Artist Sara-Vide Ericson has been accepted for this year's expedition to the Arctic aboard the icebreaker Oden – a unique opportunity to combine artistic creation with the extreme environment of the Arctic. With an international track record and a passion for large-scale oil paintings, she has long sought the opportunity to challenge herself – both artistically and personally.
What made you apply for Canada Sweden Arctic Ocean 2025?
– I've wanted to apply for this my whole life, I thought! But it was only now that it would work or fall into good soil, both on a private and artistic level. My name is Sara-Vide Ericson; I work as an artist, and I live in southern Hälsingland. I work with large-scale oil paintings that focus on internal states but on external events. Painting often has to work with or against the landscape and can thus capture our inherent ambivalence towards nature and the battlefield that it is – a place where everything oscillates between destroying and being destroyed.
How would you describe your art to someone who has never seen it?

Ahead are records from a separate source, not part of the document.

DFT results

Formula & Space group & Case & Functional & Result \\
\hline
Y(SeO3)F & #11 & electron transport & r2SCAN+SOC & thermoelectric power (TEP) at 600 K with doping of 1e+18 per cubic centimetre -682 uV/K; thermoelectric power (TEP) at 600 K with doping of 1e+19 per cubic centimetre -484 uV/K; thermoelectric power (TEP) at 600 K with doping of 1e+20 per cubic centimetre -289 uV/K; thermoelectric power (TEP) at 600 K with doping of 1e+21 per cubic centimetre -118 uV/K \\
ZnO & P63mc & electrons & r2SCAN+SOC & thermoelectric power (TEP) at 600 K with doping of 1e+18 per cubic centimetre -375 uV/K; thermoelectric power (TEP) at 600 K with doping of 1e+19 per cubic centimetre -189 uV/K; thermoelectric power (TEP) at 600 K with doping of 1e+20 per cubic centimetre -60 uV/K \\
In3AlSb4 & I-42m & holes & HSE06+SOC & thermoelectric power (TEP) at 600 K with doping of 1e+18 per cubic centimetre 505 uV/K; thermoelectric power (TEP) at 600 K with doping of 1e+19 per cubic centimetre 311 uV/K; thermoelectric power (TEP) at 600 K with doping of 1e+20 per cubic centimetre 139 uV/K \\
half-Heusler ZrRhSb & - & electron transport & HSE06+SOC & thermoelectric power (TEP) at 600 K with doping of 1e+18 per cubic centimetre -731 uV/K; thermoelectric power (TEP) at 600 K with doping of 1e+19 per cubic centimetre -532 uV/K; thermoelectric power (TEP) at 600 K with doping of 1e+20 per cubic centimetre -335 uV/K; thermoelectric power (TEP) at 600 K with doping of 1e+21 per cubic centimetre -150 uV/K \\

Ta₂WMoN₄ (space group Cm) by DFT-PBEsol => volume 12.3 Å³ per atom
Pb₂SnS₃ (space group P2₁/m) by HSE06@PBE => calculated smallest direct gap 0.551 eV
Pt₃S₂Se₄ (space group C2/m), neutral S monovacancy (V_S), 27-atom supercell, elemental reference states by PET-OMAD-S (machine-learned potential) => formation energy 1.87 eV
cubic perovskite KMnF₃, Ni on the Mn site (Ni_Mn), sublattice concentration 1/8 by DFT-r2SCAN (remark: doubtful: it includes the strain energy of another functional's geometry) => substitution energy 1.85 eV
KNaTaNbO₆ (space group F4̄3m) by DFT-PBEsol => volume 12.5 Å³ per atom
BaCaAl₈ (space group Cmmm), Cs on the Ba site (Cs_Ba), sublattice concentration 1/4 by PET-OMat-S (machine-learned potential) => substitution energy 2.06 eV
In₃GaN₄ (space group P4̄3m) by DFT-r2SCAN => bulk modulus 152 GPa
InGa2AlO6 (space group Cm) by DFT-PBE => lattice constant a 12.56 Å, lattice constant b 3.114 Å, lattice constant c 6.033 Å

Computed values

bixbyite diindium trioxide (Ia3̄, #206), O monovacancy (V(O)), charge state +2; r2SCAN (remark: such values missed their lab check, which had only other elements); In 3d binding energy shift relative to defect-free bulk in the initial-state approximation (single atom 2.3 Å from the defect centre) 1.14 eV; initial-state In 3d core-level binding-energy shift relative to the perfect crystal (single atom 2.4 Å from the defect center, lower value of the 2 inequivalent sites at that distance) 0.98 eV; initial-state chemical shift of the indium 3d binding energy, referenced to the perfect lattice, for the atom with the higher value of 2 distinct kinds lying 2.4 Å from the centre of the defect 1.17 eV; In 3d binding energy shift relative to defect-free bulk in the initial-state approximation (single atom 2.5 Å from the defect centre) 1.05 eV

{"formula": "tetragonal Cu2HgI4", "sg": "P-42m, #111", "xc": "DFT-PBEsol", "incompressibility [GPa]": 23}
{"formula": "OsPSb", "sg": "Pmn21", "xc": "PET-OMat-S+D3(BJ) (machine-learned potential)", "incompressibility [GPa]": 170}
{"formula": "L12 VRh3", "xc": "PET-OMAD-S (machine-learned potential)", "incompressibility [GPa]": 267}
{"formula": "tetragonal HfTa2Mo", "sg": "P4/mmm, #123", "xc": "PET-MAD-S 1.6 (machine-learned potential)", "incompressibility [GPa]": 141}
{"formula": "monoclinic InGaY4N6", "sg": "Cm, #8", "xc": "DFT-PBEsol", "incompressibility [GPa]": 132}
{"formula": "trigonal InSnGaF6", "sg": "P3, #143", "xc": "rVV10", "incompressibility [GPa]": 22}
{"formula": "orthorhombic Zn3Al", "sg": "Cmmm, #65", "xc": "vdW-DF-cx", "incompressibility [GPa]": 81}
{"formula": "hexagonal BaPdO3", "sg": "P6322, #182", "xc": "DFT-PBEsol", "incompressibility [GPa]": 92}
{"formula": "Hf2V3Co", "sg": "R-3m", "xc": "DFT-PBEsol", "incompressibility [GPa]": 178}
{"formula": "orthorhombic Na2TiO3", "sg": "Imm2, #44", "xc": "PET-MAD-S 1.6 (machine-learned potential)", "incompressibility [GPa]": 67}
{"formula": "K2Bi2O5", "sg": "P1", "xc": "DFT-PBEsol", "incompressibility [GPa]": 26}
{"formula": "tetragonal LiLu2AuO2Te2", "sg": "P-4m2, #115", "xc": "DFT-PBEsol", "incompressibility [GPa]": 78}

Simulation summary

crystal  case  method  remark  result
C–H glass (51 at.% C and 49 at.% H, density 2.168 g/cm³)  -  r2SCAN+rVV10  a learned potential made the glass; the glass is under strong stress  harmonic lattice specific heat C_V at 500 K 1.71 J/g·K; harmonic lattice specific heat C_V at 600 K 2.01 J/g·K
amorphous Zr0.35Al0.27Ti0.21Si0.17Ox  -  r2SCAN+rVV10  a learned potential made the glass; this method failed its lab check; its conductivities tend to be low  harmonic (Allen-Feldman) thermal conductivity at 600 K 1.21 W m⁻¹ K⁻¹
Sb₀.₃₉Te₀.₆₁ glass  -  r2SCAN with HSE06's shift  a learned potential made the glass  refractive index (1550 nm) 5.141
Al₀.₅N₀.₅ glass  Mo dopant on an Al site  HSE  this method failed its lab check in oxides; a learned potential made the glass  standard deviation of the thermodynamic transition level ε(+3/+2) with respect to the VBM, over sites 0.19 eV; standard deviation of the thermodynamic transition level ε(+2/+1) with respect to the VBM, over sites 0.21 eV; standard deviation of the thermodynamic transition level ε(+1/0) with respect to the VBM, over sites 0.42 eV; standard deviation of the thermodynamic transition level ε(0/-1) with respect to the VBM, over sites 0.39 eV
Computed values

compound & case & method & remark & formation energy at the most stable site (charge +2) [eV] & formation energy at the most stable site (charge 0) [eV] \\
\hline
an O vacancy in amorphous InGaZnO4 (cooled at 3 K/ps) & 168-atom sample no. 3, Fermi level at the conduction band minimum, against ½O2 & HISS & a learned potential made the glass; not checked against measurements & 2.96 & 2.73 \\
formula & functional & remark & vertical height of Ag above the outermost atomic layer of the monolayer, charge state 0 [Å] & Bader (QTAIM) charge of the Ag atom, q = 0 [e] & net spin polarization N_↑ − N_↓ in the -1 charge state [Bohr magnetons] & nearest-neighbor Ag–S distance in charge state -1 [Å] & vertical height of Ag above the outermost atomic layer of the monolayer, charge state -1 [Å] & Bader (QTAIM) charge of the Ag atom, q = -1 [e] \\
\hline
Ag adatom on a freestanding 2H-WS2 monolayer & HSE06 & such sites, shapes and spins missed their lab check & 2.30 & 0.18 & 0.0 & 2.86 & 2.26 & -0.02 \\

## Cd2Mg5Zn3Te10 (space group Pm)
GLLB-SC results
electron effective mass: 0.16 m_e

## CrMo<sub>3</sub>N<sub>4</sub> (space group P-6m2, No. 187), (11-20)-oriented surface, 4.2 Å thick layer
PBEsol results
remark: doubtful
work function: 4.2 eV

## orthorhombic BaSrFe4P3Br3 (space group Amm2, No. 38)
PBEsol results
density of states within about 0.4 eV of the Fermi level: 0.652 states/eV per atom
spin polarisation near the Fermi level: -25.78 %
largest spin moment on one atom: 2.327 μB
energy of mixing from Ba2Fe4P3Br3 and Sr2Fe4P3Br3 in the Amm2 structure: -13.52 meV/atom

## PtSc<sub>2</sub> (space group Pnma, No. 62), (001)-oriented surface, 16.5 Å thick layer
PBEsol results
work function: 2.5 eV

First-principles data

We ran vdW-DF-C09 on substitutional lithium in gray antimony (Sb) (1-in-32 replacement) (remark: doubtful: it includes the strain energy of another functional's geometry) and found that its ΔE_sub is 0.14 eV.
When cobalt substituting for copper in HfCuScSe₄ (space group Imma, orthorhombic) (1-in-4 replacement) is calculated with PBEsol, the ΔE_sub is 1.07 eV.
When Mn substituting for V in VW2 (space group I4/mmm) (1 in 9) is calculated with HSE06, the ΔE_sub is 2.08 eV.
When Br substituting for Cl in Cs2CdSnCl6 (space group Fm-3m) (1 in 18) is calculated with LDA (remark: doubtful: it includes the strain energy of another functional's geometry), the ΔE_sub is 0.22 eV.
When nitrogen substituting for sulfur (site 3 of 3) in Ca₆S₅ (space group C2/m, monoclinic) (1-in-15 replacement) is calculated with LDA (remark: doubtful: it includes the strain energy of another functional's geometry), the ΔE_sub is 2.00 eV.
We ran PBEsol on Au substituting for Ag in LiAgGa2S4 (space group I-4) (1 in 4) and found that its ΔE_sub is 0.54 eV.
When chlorine substituting for fluorine (site 3 of 3) in CuCs₃F₆ (space group P1̄, triclinic) (1-in-18 replacement) is calculated with r2SCAN (remark: doubtful: it includes the strain energy of another functional's geometry), the ΔE_sub is 1.83 eV.
We ran LDA on zirconium substituting for vanadium in AlFe₄VSi₂ (space group R3̄m, rhombohedral) (1-in-4 replacement) (remark: doubtful: it includes the strain energy of another functional's geometry) and found that its ΔE_sub is 1.04 eV.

{"formula": "BaSrF4", "sg": "R-3m", "xc": "GGA-PBEsol", "volume [Å³/atom]": 18}
{"formula": "Al2AsSb", "sg": "P3m1", "xc": "GGA-PBE", "volume [Å³/atom]": 27}
{"formula": "CSi₃", "sg": "R3m", "xc": "GGA-PBEsol", "volume [Å³/atom]": 14}
{"formula": "ordered Cd₀.₂₅Hg₀.₇₅Te", "sg": "P4̄3m", "xc": "revTPSS", "volume [Å³/atom]": 36}
{"formula": "magnesium tin nitride (MgSnN₂)", "sg": "P3m1", "xc": "PBE+D3", "volume [Å³/atom]": 15}
{"formula": "ordered Al₀.₇₅Ga₀.₂₅N", "sg": "Pm3̄m", "xc": "r2SCAN meta-GGA", "volume [Å³/atom]": 9}
{"formula": "Ni₂CuIn", "sg": "P6̄m2", "xc": "GGA-PBEsol", "volume [Å³/atom]": 15}
{"formula": "Sr2TiRuO6", "sg": "P4/mmm", "xc": "MACE-MPA-0 (machine-learned potential)", "volume [Å³/atom]": 12}
{"formula": "TaSeS", "sg": "P3m1", "xc": "DFT-LDA", "volume [Å³/atom]": 19}
{"formula": "Al₃InGa₂Sb₆", "sg": "P1", "xc": "PET-OMAD-S (machine-learned potential)", "volume [Å³/atom]": 30}
{"formula": "In₆As₃Sb₂P", "sg": "P31m", "xc": "r2SCAN+D3(BJ)", "volume [Å³/atom]": 30}
{"formula": "Ir₂Rh₃NiAl₆", "sg": "Pmmm", "xc": "GGA-PBE", "volume [Å³/atom]": 13}
{"formula": "ordered AlP₀.₇₅As₀.₂₅", "sg": "Amm2", "xc": "GGA-PBEsol", "volume [Å³/atom]": 21}
{"formula": "KSi₃P₃", "sg": "Pnma", "xc": "GGA-PBE", "volume [Å³/atom]": 24}
{"formula": "ordered Hf₀.₅Zr₀.₅Se₂", "sg": "C2/m", "xc": "PET-OMat-S+D3(BJ) (machine-learned potential)", "volume [Å³/atom]": 24}
{"formula": "Li₂Pd₇Pt₅Cd₂", "sg": "I4̄2m", "xc": "PET-OMat-S (machine-learned potential)", "volume [Å³/atom]": 15}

– As a representational oil painting, at least from a distance. Because when you get closer, the larger picture breaks up into an expressive, violent puzzle of color, and remnants of a careless pounding of the brush and other tools. Sometimes with people in the landscape and often filled with strong contrasts between light and dark. Sometimes I also spray the color so that it builds a body and can rise up from the canvases like a topography.
Tell us about the project you want to carry out during the expedition.

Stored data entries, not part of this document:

DFT results

Compound  Space group  Theory  Remark  Energy of mixing from W2Ru2Cu3Ni and W2Co2Cu3Ni in the Fmmm structure [meV/atom]
W2CoRuCu3Ni  C2/m  DFT-PBEsol  doubtful: the cell and its end members may not have kept one structure  9.092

[r²SCAN] Ag9In2Sn (space group P4/mmm): ε1 at 633 nm = -20, absorptive part ε2 of the complex permittivity for 633 nm light = 6.2
[r²SCAN] Cr2IrAl2B2 (space group Cmmm): electric field gradient Vzz at Cr = 1.48 ×10²¹ V/m², Cr-site field-gradient asymmetry parameter = 0.56, Cr quadrupolar coupling constant CQ (absolute value) = 5.38 MHz, max. NQR freq. (Cr) = 2.83 MHz, electric field gradient Vzz at Al = -0.41 ×10²¹ V/m², Al-site field-gradient asymmetry parameter = 0.43
[r²SCAN] CS₄Y₅ (space group No. 139): formation energy from the elements = -1.94 eV atom⁻¹
[r²SCAN+rVV10] Fr2Hg3Po2 (space group C2/m): avg. Bader vol. (Fr) = 42.7 Å^3, avg. Bader vol. (Hg) = 33.7 Å^3, avg. Bader vol. (Po) = 52.0 Å^3
[r²SCAN] titanium tantalum carbide Ti₃TaC₄ (space group No. 221): volume-specific absorption cross-section σ_abs/V of a small sphere in H₂O (400–700 nm) = 9.0 μm²/μm³, volume-specific absorption cross-section σ_abs/V of a small sphere in H₂O (700–1350 nm) = 9.5 μm²/μm³
[r²SCAN shifted to the HSE06 gap] Ac₃N₅Nb₂S₂ (space group No. 139): calculated absorption onset energy minus bandgap = 0.24 eV, direct absorption onset at α = 10 μm⁻¹ = 1.67 eV, optical absorption coefficient for vertical transitions at a wavelength of 589 nm = 13 per μm, photovoltaic efficiency limit of a 0.5 μm film from direct optical transitions = 18.9 %
[r²SCAN] LaCdTl (space group P63/mmc): occupation n_6s per Tl atom = 1.4, thallium 6s band centre (filled states only, Fermi level at zero) = -6.81 eV, occupation n_6p per Tl atom = 2.7, thallium 6p band centre (filled states only, Fermi level at zero) = -1.70 eV
[r²SCAN] cobalt rhodium phosphide CoRhP (space group No. 129): ⟨ε2^inter⟩ (800–2500 nm) = 24
[r²SCAN+rVV10] Ge₂SeTe₃Y₆ (space group No. 12): interband contribution to ε2 at 0.5 eV = 8.0, interband contribution to ε2 at 0.75 eV = 3.1, interband contribution to ε2 at 1 eV = 2.1, interband contribution to ε2 at 1.25 eV = 4.0, interband contribution to ε2 at 1.5 eV = 7.0, interband contribution to ε2 at 2 eV = 9.2
[r²SCAN] rubidium sodium aluminum oxide Rb₂NaAlO₃ (space group No. 12): electron band mass = 0.42 m_e
[r²SCAN+rVV10] C₁₈H₁₂CuKN₂O₂ (space group No. 2): electron band mass = 6.80 m_e
[r²SCAN+rVV10] silicon monotelluride (SiTe) (space group No. 5): bulk modulus B = 21 GPa
[r²SCAN+U] lanthanum nickel scandium oxide La₂NiScO₆ (space group No. 14): occupation n_5d per La atom = 1.1, La 5d-band center vs. VBM (occupied states) = -2.67 eV, occupation n_4f per La atom = 0.2, La 4f-band center vs. VBM (occupied states) = -1.78 eV, occupation n_3d per Ni atom = 8.0, Ni 3d-band center vs. VBM (occupied states) = -3.31 eV
[r²SCAN+rVV10] Ba₂Cu₂STe₂ (space group No. 12): mh* (∥ b) = 0.30 m_e, valence-band hole effective mass at an angle of 4° to c = 1.4 m_e, hole mass 4° off the bc-plane normal = 5.3 m_e
[r²SCAN] YAuZnGa₂ intermetallic (space group No. 119): occupation n_4d per Y atom = 2.1, yttrium 4d band centre (filled states only, Fermi level at zero) = -2.26 eV, occupation n_5d per Au atom = 9.6, gold 5d band centre (filled states only, Fermi level at zero) = -5.24 eV, occupation n_3d per Zn atom = 9.9, zinc 3d band centre (filled states only, Fermi level at zero) = -7.58 eV
[r²SCAN] Y2PdAgGa4 (space group Amm2): ⟨q_Bader⟩(Y) = 1.66 e, ⟨q_Bader⟩(Pd) = -1.12 e, ⟨q_Bader⟩(Ag) = -0.87 e, ⟨q_Bader⟩(Ga) = -0.33 e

Simulation summary

We ran Boltzmann equation in r2SCAN on RhBO₃ (space group R-3c, #167) (temperature: 500) and found that its isotropic average of the lattice thermal conductivity tensor at 500 K (Boltzmann transport, r2SCAN meta-GGA) is 33.67 W/m·K, its smallest principal value of the lattice thermal conductivity tensor at 500 K from the Boltzmann transport equation with r²SCAN is 31.09 W/m·K, its κL,max/κL,min at 500 K (r2SCAN, BTE) is 1.12, its mean fractional phonon linewidth at T = 500 K from r²SCAN Boltzmann transport calculations is 1.10 % and its proportion of κL due to wave-like phonon tunnelling at 500 K (Boltzmann equation, r2SCAN) is 1.00 %.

We ran HSE06 on the (1 1 0) surface of SrSiAs2 (space group I-42d) (film thickness 7.5 Å) and found that its ionization potential (IP) is 4.5 eV.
## bulk diffusion of Ag in fcc Cu
RPBE results
remark: the same calculation in r2SCAN missed its lab check
energy barrier for migration of the pair formed by Ag on a Cu site and a Cu vacancy: 0.69 eV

C12H13N3O3 [P-1] by r2SCAN+rVV10 -> electrons per atom (filled shells, N 2p) 3.2, band centre from the valence band top (filled shells, N 2p) -6.12 eV
Ti2GaSi [P21/m] by r²SCAN -> electrons per atom (filled shells, Ti 3d) 3.0, band centre from the Fermi level (filled shells, Ti 3d) -1.59 eV, electrons per atom (filled shells, Ga 4s) 1.1, band centre from the Fermi level (filled shells, Ga 4s) -6.96 eV, electrons per atom (filled shells, Ga 4p) 2.5, band centre from the Fermi level (filled shells, Ga 4p) -3.15 eV
BaAu3Sb [Cmcm] by r2SCAN+rVV10 -> electrons per atom (filled shells, Sb 5p) 4.0, band centre from the Fermi level (filled shells, Sb 5p) -3.08 eV
FeRh4CuAl2 [P4/mmm] by r²SCAN -> electrons per atom (filled shells, Al 3p) 2.2, band centre from the Fermi level (filled shells, Al 3p) -3.81 eV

– During the expedition, I plan to work on a project that captures the mythical and historical dimensions of the Arctic. I want to explore how emptiness can be filled with new experiences and how this reflects humanity's search for meaning in a time of climate crisis – with references to both prehistoric myths and modern urbanity. The experiences from the expedition will then become the basis for my artistic production over the next two years, with a planned solo exhibition in 2026–2027.
The project that you want to carry out has a strong connection to mythology and the inner encounter with nature. How did the idea of working with this during the expedition come about?
– In recent years, I have worked a lot on the hero and his journey, and perhaps especially a lot on what I am working on right now in the studio. According to prehistoric tradition, myths are always anchored in the real landscape, and regions around the Arctic have always been considered a frightening corner of the world. Therefore, it felt like a logical step in the process I am in now, to follow in the footsteps of those who sailed to the outer edge of the earth and then allowed themselves to be swallowed. Fuzzy, perhaps, is a rather pragmatic way of looking inward by allowing yourself to be exposed to the outside.

How do you feel that your work with painting and text complement each other?
– The painting always comes first, and the thought afterward. That is the natural order and why the medium is so strong. But painting is metaphysical and comes with certain experiences, and in recent years, I have been writing a logbook in the studio and letting the texts grow and follow the painting like a tail, like its own boatswain's song. In the past, it was more common for painters to write a logbook, and I think it is important that those who know the ocean are the ones who create a language around its principles.
How did it feel to receive the news that you were accepted for the expedition?
– Overwhelmed with joy, I have probably never been so happy about something like this, although there is nothing like it. What I mean is that it is a big commitment to ask to travel in this way, and once you have formulated it – there is no turning back. Then it was real, and it meant a lot to me that I got it.
In what way do you think the extreme Arctic environment will influence your creation?
– I like to expose myself and my senses, which are the tools for making paintings, to situations that can change what was the previous form. That's why I prefer to be the model for my paintings myself – that I have stood in them, lived in them, and felt how they tear at the skin and come into being there and then. I often think of it as a strange kind of extreme sport, minus the sporty aspect, and that's why I often look for the extreme. It's in the extremes that the big differences are visible.
Is there anything in particular you hope to get out of this expedition, both as an artist and as a person?
– That I stop being so terribly afraid of paperwork and administration because there was a lot to prepare for this trip. No, joking aside, yes, a lot. But that has to follow in the artistic expression because, just like with research, you can know what you are looking for – but not what you get.